§ INSTRUCTIONS:
1. Using the article on the credit reporting agency CTOS, give a brief reply to each of the following:
(a) For how long has CTOS been in operation?
(b) Under the ambit of which Act does it operate?
(c) Through what does the agency aim to help consumers make smarter financial decisions?
2. Determine whether each statement below agrees with the article on the credit reporting agency CTOS. Answer yes or no, and quote the deciding words of the article exactly.
(a) CTOS is the country's largest private credit reporting agency.
(b) Only businesses are empowered by CTOS with better access to crucial credit information.
(c) The agency desires a financing landscape that is more consumer-centric.

§ TEXT BLOCK:
┏━━

Article was originally published by TheStar Online
THE country’s largest private credit reporting agency, CTOS, has been in operation for over 26 years, but several misconceptions still remain about its role.
While it is known that the agency helps credit grantors like banks and financial institutions make better, and more informed decisions, it is a lesser known fact that it also enables consumers to take charge of their own credit ratings.
Operating under the ambit of the Credit Reporting Agencies (CRA) Act 2010, CTOS facilitates credit extensions by empowering individuals as well as businesses with better access to crucial credit information.
In essence, it aims to provide a form of “transparency” between consumers and lenders to improve access to credit.
Martin: Understanding one’s credit standing is important for every Malaysian.
While lenders gain access to information about their potential clients, individuals seeking credit are also able to use CTOS’ services to better manage their credit profiles and keep them up to date.
The agency desires to shift the country’s financing landscape to one that is more consumer-centric, whereby individuals are empowered to manage their own creditworthiness and be rewarded with faster access to credit and at lower borrowing cost.
Through education and awareness programmes, it aims to help consumers make smarter financial decisions by understanding their credit scores and knowing how to utilise them to achieve their goals.
By providing this service, the agency is also preventing Malaysians from falling into the trap of taking up more loans than they can handle, leading to insolvency.

┗━━

§ PROVIDED MATERIAL:

┏━━

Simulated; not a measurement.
{"formula": "MnFeIrSi", "space_group": "F-43m", "property": "optical response and colour of a metal", "method": {"name": "r²SCAN", "program": "dft", "known_error": "In our tests on 21 metals, its reflectance near 633 nm missed the measured one by 4 percentage points in the median, but by 19 to 28 in copper, TiN and AuAl₂, and in an earlier test by 38 in VN."}, "notes": ["The spectrum is that of independent particles, without local fields or spin–orbit coupling. The free electrons' damping isn't calculated, but taken as 0.1 eV. The transitions between bands are smeared by 0.1 eV, and their lifetimes, which would smooth peaks and dips, are left out.", "A reflectance is a flat surface's at normal incidence, and the colour is that of its mirror reflection in daylight. They and ε are means over polarisations. The film is free-standing and has that mean ε, and the sunlight is AM1.5G. The sphere is far smaller than the wavelength, and a value for a range is a mean over photon energy. The dip is the lowest clear local minimum from 390 to 750 nm, and its place is only rough.", "These are the figures of the magnetic order that is given, and can change much with that order. The plasma energy and colour can be far off if the moments are false. Its magnetic order, with its orbitals, has less symmetry than the structure, and so adds to any difference between polarisations. Domains, or warmth, would average that part out.", "The lowest plasmon is taken as the first energy at which ε₁ rises through zero with an ε₂ under 2, or under 5 if that zero is sharp. The strongest peak of energy loss can lie far higher. Over 8 eV ε₁ often grazes zero, so the plasmon can be many eV wide, and another zero could have counted. Its energy hasn't been tested against measurement.", "The remaining notes are on the crystal's structure and ground state.", "r²SCAN puts the magnetic metals Cr, Fe and Co too low in energy beside many of their compounds, so one that has been made can seem unstable, most of all where that element is among its competing phases.", "r²SCAN can give a metal moments that are too large, or that the real one lacks, and can choose the wrong order."], "caution": "The crystal's structure or ground state is in some doubt; see the notes after the results.", "values": {"unscreened_plasma_energy_of_free_electrons_eV": 3.4, "polarisation_of_plasmon_and_onset": "in the direction in which the crystal conducts best", "lowest_plasmon_eV": 20.28, "interband_onset_eV": null, "reflectance_percent": {"450 nm": 52, "550 nm": 48, "633 nm": 45, "650 nm": 46}, "permittivity_at_633_nm": {"ε1": 8.3, "ε2": 16}, "dip_in_reflectance": {"wavelength_nm": 620, "reflectance_percent": 45}, "interband_ε2": {"0.5 eV": 28, "0.75 eV": 48, "1 eV": 35, "1.25 eV": 27, "1.5 eV": 20, "2 eV": 16, "3 eV": 20, "5 eV": 11}, "colour_CIELAB": {"L*": 74, "a*": 0, "b*": -4, "C*": 4}, "sunlight_absorbed_by_an_opaque_piece_percent": 47, "daylight_through_a_10_nm_film_percent": 24, "width_of_hyperbolic_range_eV": null, "absorption_of_a_small_sphere_in_water_um2_per_um3": {"400 to 700 nm": 10, "700 to 1350 nm": 5.3}, "mean_interband_ε2_from_800_to_2500_nm": 33}, "structure": {"cell": {"a": 5.826}, "sites": [["Mn", "4a", 0, 0, 0], ["Fe", "4c", 0.25, 0.25, 0.25], ["Ir", "4d", 0.75, 0.75, 0.75], ["Si", "4b", 0.5, 0.5, 0.5]], "relaxed_in": "r²SCAN", "starting_structure": "a calculated one from the Open Quantum Materials Database"}, "ground_state": {"method": "r²SCAN", "program": "dft", "energy_above_hull_meV_per_atom": 128, "magnetic_order": "antiferromagnetic"}, "notes_on_the_results": {"notes": ["The free electrons' plasma energy is 3.40 eV (3.9 at 35° from b, 3.9 at 44° from c and 2.1 at 55° from c). The plasmon is given for light polarised in the direction in which the crystal conducts best. That polarisation's ε₁ first rises through zero at 0.53 eV, but with an ε₂ of 48 that is too damped to count as a plasmon. The lowest zero that is sharp, or has little loss, is the plasmon at 20.28 eV.", "Up to 8 eV, the mean ε₂ of the transitions between bands has local peaks of 48 at 0.8 eV and 24 at 2.8 eV. For light polarised in the direction in which the crystal conducts best, the ε₂ of the transitions between bands is already over 1 at 0.3 eV, the lowest energy that is looked at, so no onset is given. A clear window, in which it stays under 1 just above the plasmon, is looked for only where the plasmon lies under 5 eV.", "The absorption of a small sphere of it in water has no strong, clear peak between 0.5 and 5 eV, but rises to 46 μm² per μm³ by 5 eV. The sphere's plasmon needs ε₁ near −3.5 and a small ε₂.", "From 4.06 eV to 5.24 eV, ε₁ is negative for one polarisation and positive for another, and that is the widest of several such stretches. But to count as hyperbolic it has to be larger in size than ε₂ in both, and no such range is 0.05 eV wide. Within that stretch it comes nearest at 4.68 eV, where ε is −1.8 + 11i at 55° from c and 1.6 + 11i at 41° from c.", "The order of its spins splits polarisations that the structure makes alike, so its contrast between polarisations and any hyperbolic range may owe something to that order, and aren't given as values.", "The remaining notes are on the crystal's structure and ground state.", "In its magnetic order, a distortion strains the crystal by up to 0.7% and shifts atoms by up to 0.04 Å, which is averaged out in the structure that is given."]}, "run_times": {"this_property": ["r²SCAN single point with independent-particle optics (8 atoms, 864 k-points, 116 bands, k·p interpolation between the k-points, spin-polarised): 3.4 min on 4 vCPUs (AMD EPYC)."]}}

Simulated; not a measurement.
{"formula": "HfS2", "space_group": "P2_1/m", "property": "orbital make-up of the electronic states", "method": {"name": "r²SCAN, with Löwdin's projections of the states", "program": "our DFT code", "known_error": "In our tests on 61 crystals, our DFT code and VASP agreed within 0.05 eV on a centre and 1 point on a share nine times in ten, but another choice of orbitals often changes a share by 10 to 60% of itself, and typically moves a centre by 0.1 eV, or by 0.3 for an early metal's d and 0.7 for a metal's p."}, "notes": ["Our DFT code projects the states on free atoms' orbitals, made orthogonal by Löwdin's method, and our own script averages over energy, so counts and shares are approximate.", "A shell's centre is the mean energy of the middle 80% of its filled states, over all its element's atoms, and its marks are the means around their 10% and 90% points. Its count includes its share of the bonds, so a formally empty shell has one too.", "Energies are from the valence-band top, and states are counted down to −17 eV. A shell may have gaps between its marks, so its centre is a mean and needn't be a level. Weight in a distant band can pull a mark far out, and the centre too.", "The shares of the highest filled and the lowest empty state are means over any states that are degenerate with them. Those within 0.3 eV can differ, since a flatter band nearby can outweigh that state.", "The rest of the states lies in shells that aren't named, such as most elements' outer s, or in no orbital, as between the atoms. Most metals' empty p shells aren't projected on, so their neighbours' counts and shares take in part of that weight.", "These states are calculated without spin–orbit coupling, which would split Hf 5d.", "The remaining notes are on the crystal's structure and ground state.", "The gap in r²SCAN is typically 20 to 30% too narrow, by our tests."], "structure": {"cell": {"a": 5.064, "b": 3.813, "c": 6.559, "beta": 107.84}, "sites": [["Hf", "2e", 0.1412, 0.25, 0.274], ["S", "2e", 0.7253, 0.25, 0.4321], ["S", "2e", 0.7335, 0.25, 0.9334]], "relaxed_in": "r²SCAN", "starting_structure": "a calculated one from the Alexandria database"}, "values": {"filled_shells": {"Hf 5d": {"electrons_per_atom": 2.6, "centre_eV": null, "lower_mark_eV": null, "upper_mark_eV": -1.2}, "S 3p": {"electrons_per_atom": 4.6, "centre_eV": -2.71, "lower_mark_eV": -4.8, "upper_mark_eV": -0.8}}, "shares_within_0.3_eV_of_the_valence_band_top_percent": {"S 3p": 83, "Hf 5d": 13, "the rest": 3}, "shares_within_0.3_eV_of_the_conduction_band_bottom_percent": {"Hf 5d": 80, "S 3p": 8, "the rest": 11}, "shares_of_the_highest_filled_state_percent": {"S 3p": 81, "Hf 5d": 16, "the rest": 3}, "shares_of_the_lowest_empty_state_percent": {"Hf 5d": 83, "S 3p": 5, "the rest": 12}}, "ground_state": {"method": "r²SCAN", "program": "our DFT code", "energy_above_hull_meV_per_atom": 80, "magnetic_order": "none"}, "notes_on_the_results": {"notes": ["Part of Hf 5d lies far down, among the s bands, which pull its lower mark down to −11.7 eV, and can pull its centre too, which comes out at −3.89 eV, so neither is given as a value.", "The remaining notes are on the crystal's structure and ground state.", "The crystal lies 80 meV per atom above another structure of this formula, one from the Materials Project in space group P-3m1."]}, "run_times": {"this_property": ["Our DFT code, r²SCAN single point with density of states (6 atoms, 140 k-points, 1,620-point k-mesh for the density of states): 12 s on 16 vCPUs (AMD EPYC)."]}}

┗━━

§ LIST OF ANSWERS:
1.
(a) Over 26 years
(b) The Credit Reporting Agencies (CRA) Act 2010
(c) Education and awareness programmes

2.
(a) Yes: "THE country’s largest private credit reporting agency, CTOS"
(b) No: "empowering individuals as well as businesses with better access to crucial credit information"
(c) Yes: "The agency desires to shift the country’s financing landscape to one that is more consumer-centric"